Interpolatory Dynamical Low-Rank Approximation: Theoretical Foundations and Algorithms

Dynamical low-rank approximation (DLRA) is a widely used paradigm for solving large-scale matrix differential equations, as they arise, for example, from the discretization of time-dependent partial differential equations on tensorized domains. Through orthogonally projecting the dynamics onto the tangent space of a low-dimensional manifold, DLRA achieves a significant reduction of the storage required to represent the solution. However, the need for evaluating the velocity field can make it challenging to attain a corresponding reduction of computational cost in the presence of nonlinearities. In this work, we address this challenge by replacing orthogonal tangent space projections with oblique, data-sparse projections selected by a discrete empirical interpolation method (DEIM). At the continuous-time level, this leads to DLRA-DEIM, a well-posed differential inclusion (in the Filippov sense) that captures the discontinuities induced by changes in the indices selected by DEIM. We establish an existence result, exactness property and error bound for DLRA-DEIM that match existing results for DLRA. For the particular case of QDEIM, a popular variant of DEIM, we provide an explicit convex-polytope characterization of the differential inclusion.
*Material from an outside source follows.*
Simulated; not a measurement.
{"formula": "La3PtGa5O14", "space_group": "P321", "property": "large polarons", "method": {"name": "r²SCAN, by Fröhlich's model and Feynman's solution of it, from the band masses, the Born charges and the vibrations at Γ", "program": "dft", "known_error": "In our tests on six simple semiconductors and halides, the electrons' coupling lay within 20% of the value that follows from measurements in five (listed by Devreese, arXiv:cond-mat/0004497) and was half of it in CuCl (whose measured phonon we took from memory), and holes, edges of d or f bands and compounds of Pb, Bi or Po weren't tested."}, "notes": ["The values leave out spin–orbit coupling.", "The remaining notes are on the crystal's structure and ground state.", "In our tests on compounds of Rh, Ir, Pd, Pt or Au with oxygen or a halogen, the gap in r²SCAN was typically 30 to 50% narrower than HSE06's, which may itself be too wide.", "With spin–orbit coupling a gap in r²SCAN is usually too narrow, so it needn't be nearer the real one than the gap without."], "caution": "Some of these results are doubtful; see the notes after them.", "structure": {"cell": {"a": 8.234, "c": 5.187}, "sites": [["La", "3e", 0.422, 0, 0], ["Pt", "1a", 0, 0, 0], ["Ga", "2d", "1/3", "2/3", 0.4696], ["Ga", "3f", 0.7567, 0, 0.5], ["O", "2d", "1/3", "2/3", 0.8179], ["O", "6g", 0.0833, 0.2217, 0.7605], ["O", "6g", 0.1472, 0.6893, 0.3044]], "relaxed_in": "r²SCAN", "starting_structure": "a guess, made by putting other elements into another crystal's structure, and relaxing or resizing it with learned potentials"}, "values": {"electron_frohlich_coupling": null, "electron_polaron_binding_meV": null, "electron_polaron_mass_m_e": null, "hole_frohlich_coupling": null, "hole_polaron_binding_meV": null, "hole_polaron_mass_m_e": null, "mean_longitudinal_polar_phonon_meV": null}, "ground_state": {"method": "r²SCAN", "program": "dft", "energy_above_hull_meV_per_atom": 0, "magnetic_order": "none"}, "notes_on_the_results": {"notes": ["A vibration at Γ is too near zero to tell whether the crystal would distort. It lies at 14i cm⁻¹, and its kinetic energy is 64% O and 27% La. The model can't be solved with that vibration. ε∞, which doesn't depend on the vibrations, is 4.10."]}, "run_times": {"this_property": ["r²SCAN DFPT Γ-point phonons, permittivity and Born charges with their ground state (23 atoms, 72 k-points, further k-points of its own for the field's response): 89 s on 16 vCPUs (AMD EPYC).", "r²SCAN single point with band energies, 2 runs (23 atoms, 36 k-points): 25 s (bands at 71 k-points) and 79 s (bands at 393 k-points) on 16 vCPUs (AMD EPYC).", "r²SCAN single point with band energies, 5 runs (23 atoms, 36 k-points): from 14 s (bands at 1 k-point) to 24 s (bands at 9 k-points) on 4 vCPUs (AMD EPYC), summing to 98 s.", "Together these used 58 vCPU-minutes."]}}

Building on DLRA-DEIM, we propose a new class of projected integrators, called PRK-DEIM, that combines explicit Runge--Kutta methods with DEIM-based projections. We analyze the convergence order of PRK-DEIM and show that it matches the accuracy of previously proposed projected Runge-Kutta methods, while being significantly cheaper. Extensions to exponential Runge--Kutta methods and low-order tensor differential equations demonstrate the versatility of our framework.